As its name suggests, a hammer drill has a hammer and drill action. It is engineered to drill holes through brick, stone, concrete, and masonry materials with ease and speed.

Hammer drills are pretty loud and feel like a jackhammer. But how do they work?

man using hammer drill on concrete
Image Credit: Parilov, Shutterstock

How a Hammer Drill Works

A hammer drill uses a percussion hammering mechanism or cam-action, where two discs of toothed gears interact mechanically to hammer and rotate the drill bit simultaneously. The action occurs when one disc rises and falls as it slides past the other drill disc to create a pounding action on the chuck.

It turns out that a single blow has relatively low force. Besides, the drill bits travel a small distance when punching in and out. However, since the hammer drill makes thousands of blows per minute, the hammering action combined with rotational bursts deliver more than enough force to break through brick, concrete, and masonry.

Hammer drills have a specifically designed clutch to spin and punch the drill bit in and out along the axis. Most hammer drill models have a keyless self-centering three-jaw chuck. Heavy-duty drills feature a keyed chuck for a tighter grip on the bit. You’ll find spring-loaded chucks on SDS hammer drills with ball bearings to lock into grooves.

When to Choose a Hammer Drill

A hammer drill is built specifically for drilling holes in rigid materials. It is the go-to tool for professional contractors when drilling holes in concrete, brick, masonry, and even rock.

It would be best if you chose a hammer drill when installing house numbers on a stone-veneered wall or hanging shelves on a brick wall. You can also use it to drill holes on block walls when installing water pipes or electric conduits.

Most hammer drills offer more than the hammering option. Once you turn the hammering function off, you can use the standard drill bits for simple tasks like a cordless drill/driver. However, keep in mind that hammer drills have a lot of power even without the hammer function.

What to Look for in a Hammer Drill

These are the features to look for in a hammer drill.

  • Brushless EC Motors

These motors are more efficient, have higher torque, run cooler, and have innovative features.

  • Hammering Switch

The switch allows you to use the hammer drill as an ordinary drill once you turn off the hammer function.

  • Safety Features

Look for a hammer drill with an ergonomic build, grip, extra handles, and a chuck design that prevents the bit from flying off when drilling.

  • Depth Stop

This feature ensures you have a consistent depth when drilling multiple holes.

  • Auxiliary Handle

The auxiliary handle allows you to grip the hammer drill with both hands. This helps you make controlled and accurate drilling.

two hammer drills in the construction site
Image Credit: Pixabay

  • Variable Speed Trigger

It gives you control over the drill bit speed. This way, you can use the hammer drill for wood, concrete, and masonry projects.
-------
What the exercise asks
Please answer these questions from the hammer drill text above, marking each answer with its letter.
(a) What kind of chuck do most hammer drill models have?
(b) Which switch lets you use a hammer drill as an ordinary drill?
(c) What does the depth stop ensure?
-------
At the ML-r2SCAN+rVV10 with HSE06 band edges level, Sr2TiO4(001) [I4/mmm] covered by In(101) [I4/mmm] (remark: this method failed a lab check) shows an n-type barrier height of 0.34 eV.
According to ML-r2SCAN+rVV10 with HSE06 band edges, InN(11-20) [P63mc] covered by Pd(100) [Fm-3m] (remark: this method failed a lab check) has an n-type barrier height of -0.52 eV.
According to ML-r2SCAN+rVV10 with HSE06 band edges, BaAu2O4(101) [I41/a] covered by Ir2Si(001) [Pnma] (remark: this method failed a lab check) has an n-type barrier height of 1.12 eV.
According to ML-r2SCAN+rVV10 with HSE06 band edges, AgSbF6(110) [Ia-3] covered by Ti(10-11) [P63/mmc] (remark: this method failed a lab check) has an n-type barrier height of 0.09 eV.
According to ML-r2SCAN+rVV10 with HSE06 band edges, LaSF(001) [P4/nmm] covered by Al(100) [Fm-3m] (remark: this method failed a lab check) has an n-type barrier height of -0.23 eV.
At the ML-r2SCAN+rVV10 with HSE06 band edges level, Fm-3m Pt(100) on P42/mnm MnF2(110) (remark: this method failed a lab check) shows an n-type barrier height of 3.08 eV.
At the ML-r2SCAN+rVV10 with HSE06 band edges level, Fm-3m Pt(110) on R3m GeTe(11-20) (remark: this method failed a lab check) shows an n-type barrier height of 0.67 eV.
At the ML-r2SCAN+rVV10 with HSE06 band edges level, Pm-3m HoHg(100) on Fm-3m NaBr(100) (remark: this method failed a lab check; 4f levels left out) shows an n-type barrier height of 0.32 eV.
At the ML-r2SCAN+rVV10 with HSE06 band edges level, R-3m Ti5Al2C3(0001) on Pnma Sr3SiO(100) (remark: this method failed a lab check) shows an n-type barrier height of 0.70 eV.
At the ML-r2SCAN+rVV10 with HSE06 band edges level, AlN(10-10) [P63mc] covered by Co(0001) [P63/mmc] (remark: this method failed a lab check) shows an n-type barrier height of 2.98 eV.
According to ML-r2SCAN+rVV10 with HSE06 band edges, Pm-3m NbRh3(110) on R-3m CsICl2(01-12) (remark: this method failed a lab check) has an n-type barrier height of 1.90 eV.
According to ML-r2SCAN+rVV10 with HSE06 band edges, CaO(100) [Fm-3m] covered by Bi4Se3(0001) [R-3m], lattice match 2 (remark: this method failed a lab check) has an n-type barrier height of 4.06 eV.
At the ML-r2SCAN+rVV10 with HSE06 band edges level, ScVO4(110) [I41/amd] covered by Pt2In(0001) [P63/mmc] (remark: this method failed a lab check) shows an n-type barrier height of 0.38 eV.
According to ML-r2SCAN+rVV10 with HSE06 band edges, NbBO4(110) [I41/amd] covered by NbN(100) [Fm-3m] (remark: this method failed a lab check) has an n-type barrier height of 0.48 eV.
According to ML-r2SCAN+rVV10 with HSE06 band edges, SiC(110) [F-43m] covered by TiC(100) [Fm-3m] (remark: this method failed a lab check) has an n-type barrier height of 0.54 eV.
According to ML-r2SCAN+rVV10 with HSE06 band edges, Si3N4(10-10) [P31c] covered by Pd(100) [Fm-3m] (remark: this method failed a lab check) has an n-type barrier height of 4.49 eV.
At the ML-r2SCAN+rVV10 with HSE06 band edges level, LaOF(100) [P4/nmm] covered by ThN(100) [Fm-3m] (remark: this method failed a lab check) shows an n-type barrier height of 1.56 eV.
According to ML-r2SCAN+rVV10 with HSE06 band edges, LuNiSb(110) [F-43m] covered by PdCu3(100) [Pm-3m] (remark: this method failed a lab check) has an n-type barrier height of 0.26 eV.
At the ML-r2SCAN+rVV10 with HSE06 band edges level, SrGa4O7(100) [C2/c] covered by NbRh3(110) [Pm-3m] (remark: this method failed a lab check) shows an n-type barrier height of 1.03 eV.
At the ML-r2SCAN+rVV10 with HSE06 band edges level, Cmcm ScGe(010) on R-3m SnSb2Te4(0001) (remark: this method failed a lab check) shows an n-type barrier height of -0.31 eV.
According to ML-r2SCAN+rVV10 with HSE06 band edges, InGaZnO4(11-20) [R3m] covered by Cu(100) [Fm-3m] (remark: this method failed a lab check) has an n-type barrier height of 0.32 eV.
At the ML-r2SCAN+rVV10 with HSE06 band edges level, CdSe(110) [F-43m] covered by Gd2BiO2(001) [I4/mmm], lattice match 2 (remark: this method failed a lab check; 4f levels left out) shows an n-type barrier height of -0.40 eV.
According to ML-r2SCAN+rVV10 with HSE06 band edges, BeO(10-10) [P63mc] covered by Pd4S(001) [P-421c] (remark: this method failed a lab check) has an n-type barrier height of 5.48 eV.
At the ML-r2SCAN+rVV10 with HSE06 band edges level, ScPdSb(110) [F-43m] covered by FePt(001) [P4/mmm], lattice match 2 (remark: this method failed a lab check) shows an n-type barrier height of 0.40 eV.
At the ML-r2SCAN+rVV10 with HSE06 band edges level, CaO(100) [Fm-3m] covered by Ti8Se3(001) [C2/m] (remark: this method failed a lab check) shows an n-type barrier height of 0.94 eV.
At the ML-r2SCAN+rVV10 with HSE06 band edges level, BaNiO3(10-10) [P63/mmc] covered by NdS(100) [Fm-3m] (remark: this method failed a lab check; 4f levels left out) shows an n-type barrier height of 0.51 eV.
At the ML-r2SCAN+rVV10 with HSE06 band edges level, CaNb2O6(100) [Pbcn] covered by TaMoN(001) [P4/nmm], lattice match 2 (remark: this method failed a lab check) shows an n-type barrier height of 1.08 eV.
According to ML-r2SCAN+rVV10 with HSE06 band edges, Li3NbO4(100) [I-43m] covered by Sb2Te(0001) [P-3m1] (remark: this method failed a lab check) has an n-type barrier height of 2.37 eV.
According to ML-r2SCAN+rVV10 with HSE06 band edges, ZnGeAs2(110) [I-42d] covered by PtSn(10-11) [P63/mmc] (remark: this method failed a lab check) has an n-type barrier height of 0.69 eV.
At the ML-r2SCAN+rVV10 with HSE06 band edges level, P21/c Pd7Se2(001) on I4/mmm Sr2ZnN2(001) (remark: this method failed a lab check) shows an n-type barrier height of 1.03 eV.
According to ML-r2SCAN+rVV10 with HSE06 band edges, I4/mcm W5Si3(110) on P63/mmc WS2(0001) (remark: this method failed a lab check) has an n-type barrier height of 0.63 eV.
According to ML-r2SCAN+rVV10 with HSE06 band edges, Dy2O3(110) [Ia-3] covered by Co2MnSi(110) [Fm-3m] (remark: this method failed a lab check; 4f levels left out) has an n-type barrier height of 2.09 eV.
-------
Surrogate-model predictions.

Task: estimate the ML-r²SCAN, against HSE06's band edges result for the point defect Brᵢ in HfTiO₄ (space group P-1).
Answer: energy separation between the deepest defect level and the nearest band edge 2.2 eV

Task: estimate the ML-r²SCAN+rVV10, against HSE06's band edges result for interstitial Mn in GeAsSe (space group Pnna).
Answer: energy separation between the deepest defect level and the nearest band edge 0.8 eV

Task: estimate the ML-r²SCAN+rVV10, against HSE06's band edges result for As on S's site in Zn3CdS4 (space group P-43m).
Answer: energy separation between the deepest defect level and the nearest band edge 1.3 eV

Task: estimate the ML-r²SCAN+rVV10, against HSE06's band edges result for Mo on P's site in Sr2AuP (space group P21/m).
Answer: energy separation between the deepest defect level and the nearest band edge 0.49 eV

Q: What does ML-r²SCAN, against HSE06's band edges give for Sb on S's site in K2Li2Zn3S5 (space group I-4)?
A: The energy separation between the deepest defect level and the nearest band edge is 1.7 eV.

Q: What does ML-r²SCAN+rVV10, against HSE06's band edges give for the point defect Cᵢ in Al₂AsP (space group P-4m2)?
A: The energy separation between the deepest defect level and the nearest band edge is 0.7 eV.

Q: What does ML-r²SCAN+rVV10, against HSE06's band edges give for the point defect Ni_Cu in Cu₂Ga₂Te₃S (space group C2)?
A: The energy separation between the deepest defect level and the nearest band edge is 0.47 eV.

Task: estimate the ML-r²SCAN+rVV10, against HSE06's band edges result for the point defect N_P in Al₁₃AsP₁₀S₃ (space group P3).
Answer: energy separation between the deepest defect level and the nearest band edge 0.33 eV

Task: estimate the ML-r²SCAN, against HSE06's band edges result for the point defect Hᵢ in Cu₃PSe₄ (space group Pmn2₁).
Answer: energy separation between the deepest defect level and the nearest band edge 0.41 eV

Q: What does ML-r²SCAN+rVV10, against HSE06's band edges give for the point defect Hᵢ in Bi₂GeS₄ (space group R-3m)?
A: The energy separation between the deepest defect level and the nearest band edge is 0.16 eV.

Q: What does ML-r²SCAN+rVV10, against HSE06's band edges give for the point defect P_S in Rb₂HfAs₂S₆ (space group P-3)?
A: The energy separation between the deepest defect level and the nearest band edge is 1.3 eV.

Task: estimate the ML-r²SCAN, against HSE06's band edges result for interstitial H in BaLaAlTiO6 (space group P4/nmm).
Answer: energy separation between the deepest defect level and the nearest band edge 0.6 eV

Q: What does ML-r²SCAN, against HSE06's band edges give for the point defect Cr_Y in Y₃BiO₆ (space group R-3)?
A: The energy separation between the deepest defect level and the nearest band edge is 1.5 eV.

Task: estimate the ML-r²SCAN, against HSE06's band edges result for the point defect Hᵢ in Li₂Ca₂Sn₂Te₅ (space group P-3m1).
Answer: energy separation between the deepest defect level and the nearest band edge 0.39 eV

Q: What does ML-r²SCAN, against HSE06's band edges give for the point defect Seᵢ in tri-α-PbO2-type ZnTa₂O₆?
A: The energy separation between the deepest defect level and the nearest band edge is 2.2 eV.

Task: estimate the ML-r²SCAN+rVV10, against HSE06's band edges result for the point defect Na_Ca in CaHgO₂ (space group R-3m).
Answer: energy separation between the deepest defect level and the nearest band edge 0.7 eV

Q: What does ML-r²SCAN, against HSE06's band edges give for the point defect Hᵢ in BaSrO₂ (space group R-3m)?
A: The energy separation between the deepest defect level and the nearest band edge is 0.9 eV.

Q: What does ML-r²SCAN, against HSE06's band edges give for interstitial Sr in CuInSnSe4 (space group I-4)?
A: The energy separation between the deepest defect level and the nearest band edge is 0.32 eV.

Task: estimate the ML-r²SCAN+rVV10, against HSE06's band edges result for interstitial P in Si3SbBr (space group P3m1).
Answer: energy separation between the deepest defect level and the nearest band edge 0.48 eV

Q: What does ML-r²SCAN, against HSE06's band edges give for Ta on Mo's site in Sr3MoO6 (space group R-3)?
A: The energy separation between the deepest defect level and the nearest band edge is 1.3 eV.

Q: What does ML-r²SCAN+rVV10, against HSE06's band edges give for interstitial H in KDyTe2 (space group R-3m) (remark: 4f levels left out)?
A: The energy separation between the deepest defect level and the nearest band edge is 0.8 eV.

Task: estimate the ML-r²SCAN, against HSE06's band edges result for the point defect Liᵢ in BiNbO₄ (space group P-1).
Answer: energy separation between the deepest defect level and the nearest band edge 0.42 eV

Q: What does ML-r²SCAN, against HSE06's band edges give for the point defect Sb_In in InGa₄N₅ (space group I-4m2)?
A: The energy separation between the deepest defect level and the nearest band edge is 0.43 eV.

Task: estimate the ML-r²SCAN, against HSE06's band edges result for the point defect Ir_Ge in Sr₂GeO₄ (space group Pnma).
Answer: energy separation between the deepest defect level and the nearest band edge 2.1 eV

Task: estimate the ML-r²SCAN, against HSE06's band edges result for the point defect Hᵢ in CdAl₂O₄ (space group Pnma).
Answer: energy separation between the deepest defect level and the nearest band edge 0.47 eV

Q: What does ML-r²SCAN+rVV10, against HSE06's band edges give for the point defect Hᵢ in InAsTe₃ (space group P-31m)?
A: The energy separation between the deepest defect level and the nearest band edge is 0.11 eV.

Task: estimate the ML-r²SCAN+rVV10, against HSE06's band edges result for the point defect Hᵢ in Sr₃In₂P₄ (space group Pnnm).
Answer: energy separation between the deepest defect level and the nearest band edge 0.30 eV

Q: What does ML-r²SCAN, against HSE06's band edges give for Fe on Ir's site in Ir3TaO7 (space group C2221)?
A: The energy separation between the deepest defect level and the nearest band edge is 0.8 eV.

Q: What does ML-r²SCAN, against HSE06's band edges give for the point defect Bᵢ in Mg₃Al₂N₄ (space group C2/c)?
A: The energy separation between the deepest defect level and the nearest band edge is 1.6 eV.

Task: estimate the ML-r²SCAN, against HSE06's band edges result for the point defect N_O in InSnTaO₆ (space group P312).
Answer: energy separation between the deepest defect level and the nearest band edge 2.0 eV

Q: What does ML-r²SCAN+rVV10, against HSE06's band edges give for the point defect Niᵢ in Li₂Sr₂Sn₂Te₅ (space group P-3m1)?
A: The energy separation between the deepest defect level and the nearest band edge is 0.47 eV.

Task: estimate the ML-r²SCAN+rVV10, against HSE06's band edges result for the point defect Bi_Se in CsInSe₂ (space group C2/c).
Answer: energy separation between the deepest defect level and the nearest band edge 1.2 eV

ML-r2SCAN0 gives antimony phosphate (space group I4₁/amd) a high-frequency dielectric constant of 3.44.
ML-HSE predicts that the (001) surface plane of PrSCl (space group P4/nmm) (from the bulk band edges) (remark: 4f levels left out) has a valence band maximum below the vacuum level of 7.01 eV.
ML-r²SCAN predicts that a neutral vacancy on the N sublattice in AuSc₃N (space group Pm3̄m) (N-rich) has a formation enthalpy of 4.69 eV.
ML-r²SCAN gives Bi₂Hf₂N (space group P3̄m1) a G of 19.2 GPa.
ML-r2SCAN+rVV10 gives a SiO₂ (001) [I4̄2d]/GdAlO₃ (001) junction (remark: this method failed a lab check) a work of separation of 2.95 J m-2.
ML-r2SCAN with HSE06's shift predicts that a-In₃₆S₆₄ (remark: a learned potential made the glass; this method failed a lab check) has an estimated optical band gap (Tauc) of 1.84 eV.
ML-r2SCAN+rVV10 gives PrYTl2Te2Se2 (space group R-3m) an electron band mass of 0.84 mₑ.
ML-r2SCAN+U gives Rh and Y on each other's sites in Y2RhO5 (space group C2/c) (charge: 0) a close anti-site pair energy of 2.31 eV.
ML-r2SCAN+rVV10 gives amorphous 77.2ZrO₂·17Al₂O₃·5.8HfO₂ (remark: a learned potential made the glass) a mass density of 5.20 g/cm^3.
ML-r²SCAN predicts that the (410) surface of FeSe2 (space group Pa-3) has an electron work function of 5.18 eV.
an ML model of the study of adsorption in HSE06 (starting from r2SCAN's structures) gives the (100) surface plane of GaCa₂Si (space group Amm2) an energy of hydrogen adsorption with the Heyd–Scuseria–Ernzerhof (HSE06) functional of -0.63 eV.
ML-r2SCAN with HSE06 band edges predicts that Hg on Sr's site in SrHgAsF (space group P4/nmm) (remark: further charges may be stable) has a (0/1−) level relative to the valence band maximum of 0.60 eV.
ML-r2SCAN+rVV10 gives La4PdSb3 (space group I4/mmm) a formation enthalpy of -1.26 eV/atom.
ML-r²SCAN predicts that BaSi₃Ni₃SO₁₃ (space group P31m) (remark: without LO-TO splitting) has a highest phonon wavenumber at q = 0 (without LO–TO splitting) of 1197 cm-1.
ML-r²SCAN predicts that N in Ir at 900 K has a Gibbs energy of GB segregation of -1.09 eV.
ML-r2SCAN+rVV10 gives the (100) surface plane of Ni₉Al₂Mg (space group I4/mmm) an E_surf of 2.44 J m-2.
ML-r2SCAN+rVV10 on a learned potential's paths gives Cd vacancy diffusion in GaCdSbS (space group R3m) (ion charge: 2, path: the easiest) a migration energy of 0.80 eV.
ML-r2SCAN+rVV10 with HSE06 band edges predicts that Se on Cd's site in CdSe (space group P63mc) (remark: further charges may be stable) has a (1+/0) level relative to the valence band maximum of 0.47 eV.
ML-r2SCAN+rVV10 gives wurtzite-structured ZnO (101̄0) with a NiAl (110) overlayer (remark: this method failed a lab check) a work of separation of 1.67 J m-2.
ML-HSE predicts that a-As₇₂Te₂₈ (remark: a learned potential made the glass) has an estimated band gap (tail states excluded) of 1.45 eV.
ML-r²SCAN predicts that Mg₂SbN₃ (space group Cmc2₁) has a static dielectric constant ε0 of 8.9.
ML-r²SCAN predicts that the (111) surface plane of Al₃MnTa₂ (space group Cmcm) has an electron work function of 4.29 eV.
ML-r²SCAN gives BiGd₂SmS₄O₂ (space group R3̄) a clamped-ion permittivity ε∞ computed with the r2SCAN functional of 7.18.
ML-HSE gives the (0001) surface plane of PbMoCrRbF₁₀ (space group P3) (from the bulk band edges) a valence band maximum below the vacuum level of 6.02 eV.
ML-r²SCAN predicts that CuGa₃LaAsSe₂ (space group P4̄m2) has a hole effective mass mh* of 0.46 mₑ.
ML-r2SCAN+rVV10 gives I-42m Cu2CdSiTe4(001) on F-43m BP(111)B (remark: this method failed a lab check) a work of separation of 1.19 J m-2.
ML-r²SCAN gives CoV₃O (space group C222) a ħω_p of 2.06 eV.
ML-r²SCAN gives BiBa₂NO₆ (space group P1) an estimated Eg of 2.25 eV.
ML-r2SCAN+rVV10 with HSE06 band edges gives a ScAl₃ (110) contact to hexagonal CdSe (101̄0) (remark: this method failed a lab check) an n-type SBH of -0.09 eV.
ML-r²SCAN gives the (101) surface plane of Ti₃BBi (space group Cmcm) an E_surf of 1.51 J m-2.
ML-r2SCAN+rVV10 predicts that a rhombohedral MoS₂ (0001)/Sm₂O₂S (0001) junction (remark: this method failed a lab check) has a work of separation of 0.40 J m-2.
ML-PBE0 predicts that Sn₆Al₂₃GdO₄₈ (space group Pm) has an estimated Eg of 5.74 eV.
-------
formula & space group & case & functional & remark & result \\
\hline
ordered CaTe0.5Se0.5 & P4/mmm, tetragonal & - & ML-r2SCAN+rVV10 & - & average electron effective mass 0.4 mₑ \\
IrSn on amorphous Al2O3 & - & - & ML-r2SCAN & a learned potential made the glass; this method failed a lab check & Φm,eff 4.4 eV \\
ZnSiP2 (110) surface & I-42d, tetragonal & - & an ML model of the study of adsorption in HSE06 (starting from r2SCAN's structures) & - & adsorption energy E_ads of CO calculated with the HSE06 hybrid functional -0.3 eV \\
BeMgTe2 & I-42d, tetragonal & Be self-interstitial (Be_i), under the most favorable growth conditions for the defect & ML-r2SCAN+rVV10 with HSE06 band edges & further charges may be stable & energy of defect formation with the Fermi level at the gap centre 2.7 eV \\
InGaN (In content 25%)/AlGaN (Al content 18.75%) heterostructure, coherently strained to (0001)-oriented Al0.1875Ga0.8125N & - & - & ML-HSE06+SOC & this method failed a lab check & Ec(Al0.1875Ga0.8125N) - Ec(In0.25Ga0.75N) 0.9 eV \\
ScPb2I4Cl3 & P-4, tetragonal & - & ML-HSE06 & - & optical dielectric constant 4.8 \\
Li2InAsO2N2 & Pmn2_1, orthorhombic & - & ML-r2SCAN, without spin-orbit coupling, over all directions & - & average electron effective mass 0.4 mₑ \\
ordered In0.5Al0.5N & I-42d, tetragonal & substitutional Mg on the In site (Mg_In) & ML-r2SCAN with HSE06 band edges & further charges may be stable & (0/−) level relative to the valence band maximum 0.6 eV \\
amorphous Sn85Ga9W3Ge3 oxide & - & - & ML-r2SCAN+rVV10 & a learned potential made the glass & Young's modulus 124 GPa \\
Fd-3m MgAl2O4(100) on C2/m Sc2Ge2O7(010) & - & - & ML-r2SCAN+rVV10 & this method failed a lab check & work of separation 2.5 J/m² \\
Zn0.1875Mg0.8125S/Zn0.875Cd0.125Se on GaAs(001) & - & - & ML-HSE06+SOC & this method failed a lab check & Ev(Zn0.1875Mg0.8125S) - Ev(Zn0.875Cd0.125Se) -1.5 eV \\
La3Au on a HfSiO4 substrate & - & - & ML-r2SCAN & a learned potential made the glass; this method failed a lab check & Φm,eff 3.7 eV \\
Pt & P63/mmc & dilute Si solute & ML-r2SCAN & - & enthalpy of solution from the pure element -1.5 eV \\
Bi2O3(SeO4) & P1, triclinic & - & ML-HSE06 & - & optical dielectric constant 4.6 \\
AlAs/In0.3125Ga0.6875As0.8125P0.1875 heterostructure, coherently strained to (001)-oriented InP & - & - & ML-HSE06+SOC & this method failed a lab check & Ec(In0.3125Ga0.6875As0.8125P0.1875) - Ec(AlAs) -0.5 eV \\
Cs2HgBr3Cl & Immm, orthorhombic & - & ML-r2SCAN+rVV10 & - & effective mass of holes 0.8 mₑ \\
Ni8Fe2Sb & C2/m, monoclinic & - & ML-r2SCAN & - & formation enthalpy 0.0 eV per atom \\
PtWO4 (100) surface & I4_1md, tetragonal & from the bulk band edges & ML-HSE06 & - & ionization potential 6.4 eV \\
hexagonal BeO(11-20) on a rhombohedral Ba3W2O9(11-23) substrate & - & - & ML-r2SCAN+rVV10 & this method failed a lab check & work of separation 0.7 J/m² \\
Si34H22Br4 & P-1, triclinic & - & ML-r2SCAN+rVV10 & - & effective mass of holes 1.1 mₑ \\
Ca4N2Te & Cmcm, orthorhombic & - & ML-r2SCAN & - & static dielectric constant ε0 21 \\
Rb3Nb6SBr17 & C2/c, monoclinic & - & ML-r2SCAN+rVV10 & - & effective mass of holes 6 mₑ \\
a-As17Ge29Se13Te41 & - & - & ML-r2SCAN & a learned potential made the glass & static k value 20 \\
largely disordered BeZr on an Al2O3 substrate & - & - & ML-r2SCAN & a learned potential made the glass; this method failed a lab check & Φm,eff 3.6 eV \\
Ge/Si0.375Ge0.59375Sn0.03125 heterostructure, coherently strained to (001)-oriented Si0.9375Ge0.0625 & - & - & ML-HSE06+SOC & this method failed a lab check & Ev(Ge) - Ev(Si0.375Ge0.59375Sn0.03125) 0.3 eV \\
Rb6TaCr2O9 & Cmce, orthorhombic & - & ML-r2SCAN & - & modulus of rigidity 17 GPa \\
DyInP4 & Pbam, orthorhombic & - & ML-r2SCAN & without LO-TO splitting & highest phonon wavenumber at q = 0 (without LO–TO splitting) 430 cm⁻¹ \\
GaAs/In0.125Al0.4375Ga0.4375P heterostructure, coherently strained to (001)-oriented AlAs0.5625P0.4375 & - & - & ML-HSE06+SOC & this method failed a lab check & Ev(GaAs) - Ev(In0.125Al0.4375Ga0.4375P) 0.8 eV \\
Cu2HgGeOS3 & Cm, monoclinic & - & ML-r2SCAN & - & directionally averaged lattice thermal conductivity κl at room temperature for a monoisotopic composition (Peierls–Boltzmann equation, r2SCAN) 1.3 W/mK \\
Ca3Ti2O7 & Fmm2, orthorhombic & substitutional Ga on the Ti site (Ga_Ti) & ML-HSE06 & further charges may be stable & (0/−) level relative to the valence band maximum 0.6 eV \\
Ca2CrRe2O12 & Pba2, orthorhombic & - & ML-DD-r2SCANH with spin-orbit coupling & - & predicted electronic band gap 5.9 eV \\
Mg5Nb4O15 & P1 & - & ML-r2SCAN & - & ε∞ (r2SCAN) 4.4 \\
-------
Completed exercise
(a) A keyless self-centering three-jaw chuck.
(b) The hammering switch.
(c) A consistent depth when drilling multiple holes.